Whenever I ask to imagine the future of VR, they paint me a picture of people of all ages now unrestricted by money or disability. Visit far of lands, embrace distant relatives, experience adventure you could only ever dream of, and it doesn’t even matter if you’re in a wheelchair. It’s a lovely thought that I’d love to agree with (even if the headsets do make me feel like my equilibrium just went ten rounds with Mike Tyson after I polish off a bottle of Patron), but is that really it? If you could augment your reality to make your living room look like the sandy beaches of Maui, why would you stop there? Tired of your bare walls and complete lack of decorations? Bam! Now your walls are decorated and no one sees the empty pizza boxes piled into a nightstand. Sad that the cute girl never wants to flirt with you at the bar? Presto, now every chick in the room is a mash-up of Gal Gadot and Natalie Dormer. Can’t put in the work to get those abs you’ve always wanted? SHAZAM! Now your virtual avatar is a sex god from the planet of dreams.

>Observer_

All it requires is for everyone to be plugged into the virtual world constantly and a complete rejection of nature and thousands of years of normal human interaction. Okay, so kind of a stretch. Perfect setting for a cyberpunk dystopia, though. If only anyone was making a game like that… Oh hello there, Bloober Team! I didn’t see you there, lurking inside a little display in the Microsoft section of E3. What’s that? You’re making a dystopian cyberpunk game where humanity has retreated into an existence of perpetual VR escapism? How convenient, I was just ranting about that.

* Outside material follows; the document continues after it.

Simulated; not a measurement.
{"formula": "HoCoC2", "space_group": "Amm2", "property": "Bader charges", "method": {"name": "r²SCAN, with Bader's analysis of the density", "program": "our DFT code", "known_error": "In our tests on ten compounds of lanthanides with 4f in the core, our DFT code's charge on the lanthanide was 0.03 to 0.08 e higher than VASP's, and no other element's differed by more."}, "notes": ["A Bader charge is not an oxidation state: in a salt it's usually smaller, and in an alloy it also counts how the atoms share the space.", "Our own script averages the atoms' charges, and gives any maximum of the density on a bond between two like atoms of a non-metal or metalloid to those atoms.", "Electrons between the atoms, as in an electride, count as an atom's unless the density has a maximum there.", "The remaining notes are on the crystal's structure and ground state.", "Ho is calculated as trivalent, with its 4f electrons held in the core, so their moment and levels are left out. Its PAW file is pslibrary's, regenerated with an added f projector that was set by agreement with VASP."], "values": {"mean_charges_e": {"Ho": 1.81, "Co": 0.13, "C": -0.97}, "mean_basin_volumes_Å3": {"Ho": 13.8, "Co": 12.2, "C": 10.4}}, "structure": {"cell": {"a": 3.529, "b": 4.461, "c": 5.944}, "sites": [["Ho", "2a", 0, 0, 0], ["Co", "2b", 0.5, 0, 0.3845], ["C", "4e", 0.5, 0.1542, 0.693]], "relaxed_in": "r²SCAN", "starting_structure": "a calculated one from the Materials Project"}, "ground_state": {"method": "r²SCAN", "program": "our DFT code", "energy_above_hull_meV_per_atom": 0, "magnetic_order_without_4f_moments": "none"}, "run_times": {"this_property": ["Our DFT code, r²SCAN single point with Bader charges (4 atoms, 4,500 k-points): 35 s on 4 vCPUs (AMD EPYC)."]}}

Now of course I kid. I’ve been looking forward to >Observer_ since they revealed the trailer at E3 2016. The trailer was sick, but from what our associate April got from the team really intrigued me. Check out the trailer:

If the name Bloober Team sounds familiar, that’s because they’re the minds behind last year’s indie hit Layers of Fear. You can check out my full thoughts on that game if you want, but as a brief recap I thought it was beautiful and disturbing at a level well beyond the asking price. It simultaneously spooked me enough to want to stop and drew me in so much that I couldn’t put it down. So of course when their publishers at Aspyr Media asked if I wanted a hands on, I couldn’t say no. Just as long as it was in a brightly lit room with minimal spectators.

>Observer_

The section I played was short, but what I saw got me right to the edge of my seat. There’s a brief introduction at the start giving you the rundown, which I’ll summarize here with their Official Fact Sheet:

Krakow, the Fifth Polish Republic. The year is 2084. If you somehow survived the Nanophage, odds are you were killed in the War. Those who live have turned to drugs, VR, neural implants—anything to distract themselves from this new reality. You are Daniel Lazarski, an elite neural detective known as an Observer, and part of a corporate-funded police unit whose purpose is to hack and invade suspects’ minds. In this future, anything you think, feel, or remember can be used against you in a court of law.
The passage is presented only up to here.